Bankers are not well known for giving riveting talks. However, Stephen Mwaura Nduati gave a surprisingly interesting one here at the Mobile Banking conference just outside Nairobi. He’s in charge of “Payment Systems” at the Central Bank of Kenya – a regulator.
He made the case for why regulation is needed, and what risks are naturally inherent within payment systems. Not just mobile payments, but all systems.
What I was most interested in was his slides giving out some data on the payment system space within Kenya. It’s really quite revealing on what the motives are, and why they’re there, for the Central Bank and policy makers.
Kenya’s payment system timeline
You can see where Mpesa and Zap came into the timeline for payment systems in Kenya, but you can also see that it’s quite clear that the Central Bank of Kenya (CBK) thinks of many things beyond mobile payments.
Low vs high volumes
Mobile payments are all the rage, clearly shown in the graph below.
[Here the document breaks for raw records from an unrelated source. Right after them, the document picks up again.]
Crystal; Space group; System; Method; Remark; Result
Ag5Ir; No. 65; -; r²SCAN; without LO-TO splitting; maximum zone-center phonon frequency (no LO-TO splitting) 179 cm-1
MgAlPSe; R3m; -; PET-OMat-S (machine-learned potential); -; compression modulus 60 GPa
Cr3Rb3SSe5; No. 8; -; GGA-PBEsol; -; E_form -0.78 eV per atom
Ca2Cu4SeTe3; No. 8; -; r²SCAN; -; directionally averaged hole effective mass (harmonic mean) 0.286 m₀
GaMn; No. 63; applied [100]–[010] shear of +1.2%; r2SCAN+rVV10; -; net magnetization 1.66 μ_B/atom
Cu2GaInSe4; No. 121; -; r²SCAN; doubtful; lattice thermal conductivity perpendicular to the c axis at 300 K 6.954 W/mK
LaYRuPd; F-43m; -; r²SCAN; -; E_form -0.51 eV per atom
AgLaNi4; No. 216; -; HSE; doubtful: it includes the strain energy of another functional's geometry; E_form -0.13 eV per atom
InY2Zn; No. 225; +1.5% equibiaxial strain in (110), other strain components zero; r2SCAN+SOC; -; calculated VBM–CBM gap 0.00 eV
Co2MgNi2Sc; No. 44; -; LDA; doubtful: it includes the strain energy of another functional's geometry; alloy formation enthalpy from the F-43m parent compounds MgScNi4 and MgScCo4 23.86 meV/atom
Pb3Se2Te2Zn; No. 38; -; HISS; -; V/N 31.1 Å³ per atom
AuClS2; No. 20; fixed AuS2Br cell; r2SCAN+D3(BJ); -; lowest ω_opt(Γ) (< 0 if imaginary) 41.45 cm-1
CHf2N2Ta; No. 107; -; r²SCAN; -; "mean density of states in a window of roughly ±0.2 eV centred on E_F 0.262 states/eV per atom; direction-averaged Drude plasma frequency 6.781 eV; in-plane Drude plasma frequency 7.938 eV; unscreened plasma frequency along c 3.456 eV; direction-averaged ρλ 9.532 10⁻¹⁶ Ω m²; basal-plane resistivity scaling figure of merit (ρ_0λ) 7.204 10⁻¹⁶ Ω m²"
IrAlS; Pmn21; -; GGA-PBEsol; -; effective mass of electrons 0.61 m₀
BaCu2P2Zn; No. 164; -; GGA-PBEsol; doubtful: the cell is unstable against strain in DFT; "stiffness matrix element C11 156.9 GPa; stiffness matrix element C12 74.18 GPa; stiffness matrix element C13 50.33 GPa; stiffness matrix element C33 143.1 GPa; stiffness matrix element C44 -48.64 GPa"
Y4Co4InGa; C2/m; -; GGA-PBEsol; -; net magnetization 0.08 μ_B/atom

However, the amount of money flowing through the system from this is negligible compared to the other types of payments. There is a large difference between high volume systems versus where a lot of money flows, but with fewer transactions.
Current payment system flows
Low volume, high value. These are what the CBK care about. Taking a look at the following two slides, you can see that though mobile payments and ATMs are what everyone talks about, what the bank really cares about making sure that the real time gross settlement (RTGS) system stays on the tracks.